Along these lines, Zachary Formwalt’s reflections on the history of photography are dealing with various forms of capital imagery as well. His materialist approach to the history of photography—embedding the successive development of the medium in the histories of finance, capital accumulation, and urban development—not only emphasizes photography’s structural analogies with the history and development of capital (the effect that the development of capitalism, economic crises, the stock market, bankers, etc. have played in it); it also points to the potential of photography as a space for that which it tends to repress: moving, acting, and productive bodies.
Formwalt thus accentuates the symbolically (or more precisely, ideologically) loaded tensions between photography (the long exposure times of Henry Fox Talbot’s early photographs of architecture, the picturesque representation of nature) and early forms of film (such as Eadweard Muybridge’s chronophotography or forms of time-lapse photography) with bodily motion and the temporality of production, or, more emphatically put: human agency.
This goes far beyond the commonsensical lament concerning the relation between photography and death (which holds a prominent position in the theory of photography). Formwalt’s interest is more precise: seen from a materialist perspective (according to which human beings produce their own circumstances), photographic imagery is interpreted as a form of dead labour, which tends to fetishize the object of its representation as if it was not embedded in social relations, as if it had not been effected by human history.
The problem was central to Marx’s analysis of capital and its dialectical method of presentation. As he states in his 1844 Paris Manuscripts (anticipating much of Guy Debord’s critique of the spectacle), money (as materialized form of capital) turns “an image into reality and reality into a mere image.” Money, in other words—just like images—reduces complex social processes to something static, thing-like.
In this precise structural sense Formwalt argues that photography and early forms of film are isomorphic and thus complicit with the logics of capital. This critique of photography, however, does not fall from the sky. It echoes a long Marxist tradition of the critique of photography. As Bertolt Brecht had famously argued, “less than ever does the mere reflection of reality reveal anything about reality.

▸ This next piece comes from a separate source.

Task: estimate the ML-HSEsol result for CdZnGa3Sb3S2 (Cm).
Answer: volume 25.7 Å³ per atom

A photograph of the Krupp works or the AEG tells us next to nothing about these institutions.” And if a certain practice of images tends to fetishize social reality by reducing it to mere things, which form of aesthetic representation could then most powerfully break this spell ? How could one use images to disenchant the apparent reality of that which is as that which has become, and which could, for precisely that reason, also have become differently ?
In a dialectical fashion, Zachary Formwalt’s critical reconstruction of the history of photography introduces an understanding of photography that may claim to be of such disenchanting—de-fetishizing—power. It does so without lessening the photographic aesthetics of surface, perspectivity, and composition. Formwalt’s expanded version of photography, however, is more than aesthetic in this narrow sense. It is based on a montage of social relations, on precise pictorial analysis, on historical narration and socio-theoretical reflection, which brings the denial of the social reality behind the photographic image back into the picture. In this way photography transcends the “immense accumulation of spectacles,” the mere accumulation of images, and presents itself as both a crystallization of social relations and as the means to their reflection.
The somewhat didactic means of montage, historical reconstruction and theoretical reflection, which find their expression in the monotonous, if not melancholic, voiceover, are not the only means of re-interpreting photography as a subversive medium. If photographic imagery represses residual and resistant layers of social reality, Formwalt has his own techniques of addressing them and bringing them back into vision. By cross-fading still images and moving images (as in the impressively slow and silent last sequence in Through a Fine Screen), employing inverted time-lapse photography (as in the observation of the process of constructing the Shenzhen stock exchange in Unsupported Transit ), and blending different photographic images of the same object (Henry Fox Talbot’s different versions of the Royal Exchange in In Place of Capital ). In all of these cases, repressed layers of visual representation silently re-appear, indirectly and ambiguously.
These hidden human agents might remain historically abstract in Fox Talbot’s different versions of the Royal Exchange. They become socially concrete in Shenzhen and Central Park: Chinese construction workers who carry the whole megalomaniac development of hypercapitalist China on their shoulders, and the revenants of evicted shantytown inhabitants and squatters in historical New York’s most glamorous developmental project, Central Park.
This ghostly presence of the living, the residual and the resistant, allows another layer of the political to enter Formwalt’s narrative: photography does not only repeat the ideological structure of capital, it also records—and maybe even anticipates—traces of the repressed, as unpredictable and unstable as they are.